The World of Multi-sensory Learning: New Ideas Enliven an "Old" Method
Picture an elementary school class following a museum guide through a dazzling set of exhibits. Walking along, they pause before new sights, perhaps read the signs on the walls, laughing and pointing. If an exhibit truly strikes their fancy, they may rush giddily to dig carefully in a sandbox for "dinosaur fossils" or to operate a model crane. The children's visit becomes a lasting impression. The combination of listening, looking, and moving around connects the children to the many new things they have discovered.
Trips to a museum may not seem like the cutting-edge of educational policy, but in fact they function very much like the educational approach known as multi-sensory learning. Multi-sensory learning makes use of the way our senses—sight, hearing and touch foremost—build one upon another during the learning process. Using more than one sense generates a fuller and more memorable way to experience an idea or concept. By offering children more than one avenue for experiencing something new, multi-sensory learning recreates the way children prefer to learn—naturally, with all their senses engaged.
Multi-sensory learning is also highly effective in creating the type of immersive experience and environment which has proven so crucial to language learning.
All children can learn Spanish—or any other language!
Language's power comes in part from the fact that it is not merely words—and even less just the words on a page. Language is communication in its most expansive sense, the core of our relations and interactions with one another. Language is alive! Whether you're learning your first or your fifth language, the process of acquisition is supported most strongly by experience language consistently and in a variety of ways, employing different parts of your brain and your body.
Scientific experts on language and the brain have recently looked more deeply into the manner in which our senses filter and even alter the information which is passed to the brain in various and surprising ways. Many projects have focused particularly on the preferences people display for one sense over another, particularly in an educational or learning environment. Building off this research, educators have taken to referring to these preferences as "learning styles." Although there are a number of ways to classify these styles or preferences, three main ones stand out: visual, auditory, and kinaesthetic/tactile.
Visual learners get the most out of learning when new information is presented to them in chart or diagram form—anything they can absorb with their eyes. Your child may be a visual learner if she enjoys playing with vibrantly-coloured picture books or with flash cards.
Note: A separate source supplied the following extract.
Simulation summary

With r²SCAN, we obtain for tetragonal NaOs2F11 in I4/mcm a Vzz at the Na nucleus of 0.33 ×10²¹ V/m², a sodium electric field gradient (EFG) asymmetry parameter of 0.01, a magnitude of e²qQ/h at the Na site of 0.826 MHz and a highest nuclear quadrupole resonance frequency of sodium of 0.413 MHz.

Auditory learners, on the other hand, enjoy learning best when they can act in a verbal exchange with new information—by hearing it and responding out loud. Auditory learners often pick up on verbal directions quickly and at a young age, and love to rhyme or sing to remember stories or new words. Kinaesthetic learners prefer to take in new information when they can find a way to get their hands on what they're learning—they would rather act out a new idea than merely hear about it or see it. If you have a kinesthetic learner, you may find your child pulling your mobile apart to figure out how it works, or building wooden block skyscrapers of impressive height.
"Making senses" out of learning language
Although many children have one learning style they may prefer, their preference is rarely very exclusive. Instead, most children—and most people—find learning most memorable and most captivating when they are able to have a multi-layered experience. Additionally, we often find that learning styles, and the senses that go along with them, overlap in most cases. Think of how well sight and sound go together in a movie!
Multi-sensory education takes advantage of the opportunities working with more than one sense and more than one learning style affords. Because it teaches to learners in their learning style rather than the instructor's, multi-sensory education brings all students together to share the same learning experience or activity. The ability to reach nearly every pupil pleasurably and effectively creates brilliant new possibilities for education, particularly with the spread of new multimedia technologies.
One of these possibilities lies in the ability to teach children for whom traditional educational approaches have proven ineffective. Multi-sensory learning establishes a wider field of learning opportunities, enabling these pupils to remain in general classrooms. All children can learn to read—or to speak another language—if they are taught in a manner that plays to their strengths and individual talents.
Multi-sensory learning—for more than just the classroom
There is great potential in multi-sensory learning for your child in your own home as well. New research and experiments continues to support the evidence that early exposure to a second language is highly beneficial to your child. Multi-sensory can be particularly useful in bringing your child this exposure and securing the present and future benefits of learning a second language. Video, audio and interactive features can get your children moving, singing and dancing along to a new language—each activity enriching the overall experience greatly.
Programs which make good use of the power of multi-sensory learning give your children the same wonderful experience as a magical trip through a museum—in this case, a museum of language, a lively emporium which immerses your child in a captivating new world which will last in her memory and continue to work its wonders.